I’m awake but no one can tell. There’s no one to whisper good morning. I open a small slit in the blinds just big enough to see a sliver of the outside. No one knows. The harsh bright reality is jarring and I let go immediately. If I tripped and fell down the stairs and hit my head and died right now no one would know for weeks. Maybe months. No one knows that I’m having coffee and not tea. I know it’s been raining because I hear the cars splashing outside. No one knows I’m here alone. No one knows that I haven’t done my laundry for weeks or that I haven’t paid a bill for months. I hear my neighbors talk and laugh outside. They don’t know I’m here. They don’t know I can hear them. A child screams and giggles, completely unaware that I envy him. The postman jams junk through the letter hole startling me. He doesn’t know I’m here. I try to read a book that no one knows I’m reading. Is it night yet? Can I go to sleep and disown myself for a few hours? Hopefully I won’t dream. Just dark, quiet, stillness. Try to make it last. It doesn’t. I’m awake again but no one can tell.

6 responses

  1. An Unreliable Witness comments:

    Very familiar. But I believe this is why the internet was invented.
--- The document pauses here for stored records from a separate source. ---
{"compound": "AuVZr₂N", "space_group": "P4/mmm, No. 123", "method": "PBEsol+DMFT", "largest screened d-shell local moment in the paramagnetic phase [μ_B]": 0.720, "largest instantaneous d-shell magnetic moment [μ_B]": 1.953, "QP mass enhancement": 1.429}
{"compound": "magnesium monosulfide (MgS)", "space_group": "P4₂/mnm, No. 136", "system": "at a pressure of 4 GPa", "method": "optB88-vdW", "cell volume per atom [Å3/atom]": 22, "experiment": "MgS (Fm-3m) at ambient pressure: volume = 17.61 Å³/atom (diffraction)"}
| crystal | symmetry | case | method | result |
|---|---|---|---|---|
| scandium indium oxide (Sc₄In₂O) | I4/mmm, No. 139 | - | DFT-PBEsol | density of states within about 0.4 eV of the Fermi energy 0.615 states/eV per atom |
| L12 Fe3Ga | Pm-3m | In substituting for Ga, 1 in 8 | r²SCAN+rVV10 | density of states within about 0.4 eV of the Fermi energy 0.458 states/eV per atom; spin polarization around the Fermi energy -44.11 %; total spin moment m_s of the cell 58.47 μ_B; largest single-site spin moment (m_max) 2.619 μ_B |
| La₂AsBr₂ | P-3m1, No. 164 | - | optB88-vdW | density of states within about 0.4 eV of the Fermi energy 0.363 states/eV per atom |
| silver titanium hafnium sulfide (Ag₂Ti₂HfS₆) | P-31m, No. 162 | magnesium on the titanium site, 25% Mg-doped | TM | density of states within about 0.4 eV of the Fermi energy 0.445 states/eV per atom |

First-principles data

| Formula | Symmetry | System | Theory | Remark | Result |
|---|---|---|---|---|---|
| Pt3IrAl4 | R3 | +2% uniaxial strain along [0001], other dimensions held | r2SCAN+rVV10 | - | mean density of states in a window of roughly ±0.2 eV centred on EF 0.447 states/eV per atom; energy difference ΔE with respect to the unstrained lattice 5.421 meV atom⁻¹; applied uniaxial stress (σ > 0 for tension) 5.917 GPa |
| NbTiN2 | P4/mmm | - | r2SCAN | - | mean density of states in a window of roughly ±0.2 eV centred on EF 0.470 states/eV per atom; ⟨vF⟩ 7.773 10⁵ m/s; Voigt–Reuss–Hill shear modulus 163.5 GPa; Young's modulus E in the Hill approximation 417.0 GPa; C11 510.2 GPa; C12 259.6 GPa |
| Mo₂NbS₃Se₃ | P3m1, No. 156 | - | LDA | - | mean density of states in a window of roughly ±0.2 eV centred on EF 0.287 states/eV per atom |
| AuCuSn | I4/mmm | - | PBE | - | mean density of states in a window of roughly ±0.2 eV centred on EF 0.310 states/eV per atom |
| HfTi3CN | Amm2 | -3% uniaxial strain along [100] | r2SCAN+rVV10 | - | mean density of states in a window of roughly ±0.2 eV centred on EF 0.498 states/eV per atom |
| CuCs₂SbBr₆ | P4/mmm, No. 123 | - | revPBE | doubtful | mean density of states in a window of roughly ±0.2 eV centred on EF 0.184 states/eV per atom |
| PtFeSi₄ | R3̄m, No. 166 | lattice fixed to that of FeNiSi₄ | PBE | - | mean density of states in a window of roughly ±0.2 eV centred on EF 0.388 states/eV per atom |
| Al₂Ta | Fm3̄m, No. 225 | - | PW91 | - | mean density of states in a window of roughly ±0.2 eV centred on EF 1.071 states/eV per atom; ⟨vF⟩ 3.566 10⁵ m/s |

Computed values

Q: What does PBEsol give for NaCd (Pmmn) (-1.2% uniaxial strain along [100])?
A: The a-axis length is 3.100 Å, the b-axis lattice constant is 5.167 Å, the c lattice constant is 5.968 Å, the density is 4.704 g/cm^3, the average distance from each atom to its closest neighbor is 3.100 Å and the minimum first-shell distance around Na is 3.100 Å.

Task: estimate the PBE0@PBE result for HNaO₄S (P2₁/c, No. 14).
Answer: calculated bandgap energy 8.55 eV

Simulation summary

crystal  symmetry  theory  net magnetic moment μ [μB per atom]
BeSiS3  #136  r2SCAN+rVV10  0.00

DFT results

| crystal | space group | method | remark | average DOS within approximately ±0.2 eV of the Fermi level [states/eV per atom] |
|---|---|---|---|---|
| PbSnGe2 | P-4m2 | LDA | - | 0.119 |
| Pb2CaSrO6 | P4/mmm | GGA-PBEsol | doubtful | 0.081 |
Computed values

Q: What does r²SCAN give for a hexagonal V3WN4(11-20) slab (P-6m2)?
A: The E_vac − EF is 4.68 eV.

Task: estimate the r²SCAN result for an orthorhombic V2C(011) slab (Pnma).
Answer: E_vac − EF 4.16 eV

Q: What does r2SCAN+D4 give for a rhombohedral WMo6(10-11) slab (R-3m)?
A: The E_vac − EF is 3.96 eV.

Q: What does r²SCAN give for a trigonal Fe2Ni(21-30) slab (P-3m1)?
A: The E_vac − EF is 4.46 eV.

DFT results

| Compound | Symmetry | Functional | Remark | me* [mₑ] |
|---|---|---|---|---|
| Ba2BiNbO6 | R3, No. 146 | r2SCAN+rVV10 | - | 1.95 |
| InAl5As3P3 | P3m1, No. 156 | DFT-r2SCAN | - | 0.33 |
| MgLa2HfO6 | R-3, No. 148 | DFT-r2SCAN | doubtful: two programs disagree under PBEsol | 2.44 |
| PZT 50/50 | P4/mmm, No. 123 | rSCAN | doubtful | 0.81 |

[strained cells' levels (r2SCAN, without spin-orbit coupling)] MgZn3Te4 (I-42m): electron DP constant = 5.5 eV
[r²SCAN] titanium tin nitride Ti2SnN (P63/mmc, no. 194), (10-12) face: vacuum work function = 3.55 eV
[r2SCAN+U] spinel zinc cobaltite: density = 6.25 g cm⁻³, E_compound − E_competing phases = -47 meV/atom
[r²SCAN] intermetallic Ni3RhGa4 (R3, no. 146), (10-11) face, nonmagnetic calculation: E_surf = 1.44 J/m²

{"formula": "Ti2W3", "sg": "R-3m", "case": "+2% biaxial strain in the (0001) plane", "xc": "DFT (LDA)", "DOS within ~0.2 eV of E_F [states/eV per atom]": 1.157, "ΔE vs. the undeformed cell [meV atom⁻¹]": 11.51, "average in-plane stress (tensile positive) [GPa]": 6.233}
compound, case, method, remark, result
Si(110) surface with all other surface sites capped by H, "reaction PH2C(CH3)3(g) → PHC(CH3)3* + H* (dissociative adsorption) at two bonded surface atoms (bare Si and bare Si), A = 1.25 nm² per surface cell", transition-state theory on HSE06-D3(BJ)//r2SCAN+rVV10 with a ωB97M-V cluster correction, r2SCAN+rVV10 missed its lab check on barriers, "log10 of the rate constant of crossing the barrier in s⁻¹ (from the adsorbed state, 400 °C) 5.6; log10 of the rate constant of crossing the barrier in s⁻¹ (from the adsorbed state, 600 °C) 7.3; log10 of the rate constant of crossing the barrier in s⁻¹ (from the adsorbed state, 800 °C) 8.4; log10 of the rate constant of crossing the barrier in s⁻¹ (from the adsorbed state, 1000 °C) 9.2"
F-terminated Si₀.₅Ge₀.₅(100)-(2×1) surface with one F per dimer atom, "etch step (*Ge)SiF3 + *Ge-F → *Ge + *Ge + SiF4(g) (SiF4 leaving, with a neighbour's F; once the site has reacted with 2 F2), Si site, starting bonds (Å): F 1.56, F 1.59, F 1.59, Ge 2.36, cell 1.22 nm²", transition-state theory on HSE06-D3(BJ)//r2SCAN+rVV10 with a ωB97M-V cluster correction, r2SCAN+rVV10 missed its lab check on barriers; one random arrangement of the alloy, log10 of the rate constant of crossing the barrier in s⁻¹ (25 °C) 1.8; log10 of the rate constant of crossing the barrier in s⁻¹ (250 °C) 6.6; log10 of the rate constant of crossing the barrier in s⁻¹ (600 °C) 9.1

Calculated properties

ordered Ba<sub>0.75</sub>Sr<sub>0.25</sub>Pt<sub>2</sub> (space group R3m) was studied in r²SCAN, where its volume equals 20.9 Å³ per atom.

Cs2 P2 Rb2 Zn1 (space group R-3m) was studied in r2SCAN+rVV10, where its volume equals 39.8 Å³ per atom.

B6 Fe12 Y1 (space group R-3m) was studied in r²SCAN, where its volume equals 10.4 Å³ per atom.

Within r2SCAN+rVV10, Al1 Bi1 K2 Te4 (space group I-42m) is found to have a volume of 34.5 Å³ per atom.

Rh2 V3 (space group I4/mmm) was studied in r²SCAN, where its volume equals 13.5 Å³ per atom.

ordered Mg<sub>0.5</sub>Zn<sub>2.5</sub>Hf<sub>2</sub> (space group P4/mmm) was studied in r²SCAN, where its volume equals 17.6 Å³ per atom.

Zr3PdPt2In3 (space group P-62m) was studied in r²SCAN, where its volume equals 19.5 Å³ per atom.

Within r²SCAN, Fr3NaCd2F9 (space group P-3m1) is found to have a volume of 18.4 Å³ per atom.

Np3 Rb3 S8 Ti1 (space group R-3m) was studied in r2SCAN+rVV10, where its volume equals 28.5 Å³ per atom.

Within r²SCAN, Mo1 Rh9 Ti2 (space group P4/mmm) is found to have a volume of 14.0 Å³ per atom.

Within r²SCAN, Fe3 Zr5 (space group P4/mmm) is found to have a volume of 18.3 Å³ per atom.

Cd1 Cu1 Sm1 (space group P-62m) was studied in r²SCAN, where its volume equals 21.5 Å³ per atom.

Mo3 O8 Zn2 (space group P6<sub>3</sub>mc) was studied in r2SCAN+U, where its volume equals 11.0 Å³ per atom. In the lab, it shows a volume of 11.00 Å³/atom (18 K, diffraction).

Within r2SCAN+rVV10, Bi2 Er1 Rb3 S6 (space group C2/m) is found to have a volume of 27.7 Å³ per atom.

Ba1 Sb2 Zn1 (space group P4/nmm) was studied in r2SCAN+rVV10, where its volume equals 29.7 Å³ per atom.

Na5CrCl8 (space group Cmmm) was studied in r2SCAN+U+rVV10, where its volume equals 23.6 Å³ per atom.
* C in Ia-3: DFT-LDA mean atomic volume 5.4 Å3/atom [experiment: C (Fd-3m): volume = 5.67 Å³/atom (313 K, diffraction)]
* InGaTe3 in C2/m, no. 12: DFT (PBEsol) mean atomic volume 30.5 Å3/atom
* Ni4N (tetranickel nitride) in Pm-3m, no. 221, (110) in-plane biaxial strain of -0.5%: DFT-LDA mean atomic volume 9.6 Å3/atom
* W3MoO12 in I4mm: PET-MAD-S 1.6 (machine-learned potential) mean atomic volume 14.0 Å3/atom
* In2ScAlN4 in R3m, no. 160, (0001) in-plane biaxial strain of -1%: SevenNet-0 (machine-learned potential) mean atomic volume 11.4 Å3/atom
* anatase-type tin dioxide: DFT (PBE) mean atomic volume 14.2 Å3/atom [experiment: SnO2 (P42/mnm): volume = 11.92 Å³/atom (diffraction)]
* Hf2TiS3Se3 in Cm, +0.75% biaxial strain in the (001) plane: r²SCAN+D3(BJ) mean atomic volume 22.9 Å3/atom
* HfGeSi4N8 in Pm, no. 6: GFN1-xTB (tight binding) mean atomic volume 12.2 Å3/atom
* HfSn4S8Se2 in P3m1, no. 156: PET-MAD-S 1.6+D3(BJ) (machine-learned potential) mean atomic volume 23.5 Å3/atom
* Na2NiTiO4 in P2/m, no. 10: DFT (PBE) mean atomic volume 10.7 Å3/atom
* In2Sb2SeTe5 in Cm, no. 8: DFT (PBEsol) mean atomic volume 29.8 Å3/atom
* cubic calcium hafnate: DFT (PBE) mean atomic volume 13.8 Å3/atom
* In4Se3S in P3m1, no. 156, P3m1-type order, 17% pairs of dissimilar atoms: PBE+D3(BJ) mean atomic volume 28.2 Å3/atom
* BAlN2 in P-4m2, no. 115: DFT (PBEsol) mean atomic volume 8.1 Å3/atom
* NbWSi4 in Amm2, no. 38, (010) in-plane biaxial strain of -1.2%: DFT (PBE) mean atomic volume 14.3 Å3/atom
* LaYSc2O6 in R32, no. 155: DFT (PBE) mean atomic volume 13.2 Å3/atom
* PdCo2 in P6_3/mmc, no. 194: PET-OMat-S (machine-learned potential) mean atomic volume 12.8 Å3/atom
* SnHgSTe in Pmn2_1, no. 31: rev-vdW-DF2 mean atomic volume 30.7 Å3/atom
* YBiAl2O6 in R32: MACE-MPA-0 (machine-learned potential) mean atomic volume 10.8 Å3/atom
* B20-type manganese monogermanide: rev-vdW-DF2 mean atomic volume 13.3 Å3/atom
* tetragonal lead titanate in P4mm, no. 99, (100) in-plane biaxial strain of -1.2%: revPBE mean atomic volume 14.2 Å3/atom [experiment: unstrained PbTiO3 (P4mm): volume = 12.66 Å³/atom (90 K, diffraction)]
* IrNi3Ge2Si2 in Pm, no. 6, external pressure of 3 GPa: DFT-LDA mean atomic volume 12.7 Å3/atom
* TiSi3O8 in P-6m2, no. 187, P-6m2-type order, 50% pairs of dissimilar atoms: DFT (PBEsol) mean atomic volume 18.7 Å3/atom
* Heusler Ni2MgIn in Fm-3m: MACE-MPA-0 (machine-learned potential) mean atomic volume 14.8 Å3/atom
formula & system & functional & remark & result \\
\hline
3-cation-layer brookite TiO2(001) slab in vacuum & indices in the a, b, c = 9.2, 5.4, 5.1 Å setting, adsorbate-free & r²SCAN on r²SCAN+rVV10 geometries & not checked against measurements; these methods wrongly put other TiO2 phases below rutile & excess energy of the underlying bulk polymorph over bulk rutile (P42/mnm) -28.7 meV per cation \\
hexagonal La2O3 & vacancy on the lanthanum sublattice (VLa), defect charge of -3 & r2SCAN & - & mean Bader charge on 3 O atoms at 2.5 Å from the defect centre -1.33 e; mean Bader charge on 2 O atoms at 3.0 Å from the defect centre -1.42 e; atoms-in-molecules (AIM) charge of one oxygen atom 3.1 Å from the defect's center -1.42 e; atoms-in-molecules (AIM) charge of one oxygen atom 3.3 Å from the defect's center -1.37 e; atoms-in-molecules (AIM) charge of one oxygen atom 3.6 Å from the defect's center -1.37 e; mean Bader charge on 3 La atoms at 3.7 Å from the defect centre 2.09 e \\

Computed values

According to DFT-r2SCAN, Al2Na2S3Te [C2] has an atomic volume of 25 Å³/atom. At the DFT-PBEsol level, SrK2O2 [P-3m1] (remark: doubtful) shows an atomic volume of 22 Å³/atom. When unstrained Cu2MgSiS4 (Pmn21) is measured, the volume is 18.83 Å³/atom (293 K, diffraction). At the DFT (LDA) level, wurtzite-stannite Cu2MgSiS4 ((010) plane strained biaxially by -3.6%) shows an atomic volume of 17 Å³/atom. At the PET-OMat-S+D3(BJ) (machine-learned potential) level, ZrS2 [P63mc] shows an atomic volume of 22 Å³/atom.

DFT results

Compound & Space group & Method & Result \\
\hline
Sr$_2$PtO$_4$ & I4$_1$/acd & DFT (r2SCAN) & electrons per atom (filled shells, Pt 5d) 7.6; band centre from the valence band top (filled shells, Pt 5d) -3.96 eV; electrons per atom (filled shells, O 2p) 5.1; band centre from the valence band top (filled shells, O 2p) -3.00 eV \\
MnFe$_2$NiN & P4/mmm & DFT (r2SCAN) & electrons per atom (filled shells, N 2p) 4.4; band centre from the Fermi level (filled shells, N 2p) -6.75 eV \\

    In the blogosphere (ugh), everyone can hear you scream. As many times a day as you like. Via an RSS feed.

  2. ani comments:

    Ew. You said ‘blogosphere’.

  3. Z comments:

    I love that feeling of aloneness, but I am probably just weird. I also love “blogosphere” because of the image of rotund flatulence it gives me. And just as if that wasn’t annoying enough, I’ve tagged you.

  4. ani comments:

    Oooh, my first tag? Do you think I’m ready for this? I mean, I don’t know. This is a such a big step, I’ve only just arrived and I tend to screw everything up…

    Errr, I mean thanks, Z! (I think.)

  5. Z comments:

    I have to admit, I do really hate being tagged, and I’m not sure whether I feel penitent or sadistic about passing it on. And I wouldn’t worry about screwing it up - I invariably do.

  6. ani comments:

    I think I squirreled my way out of it nicely, don’t you?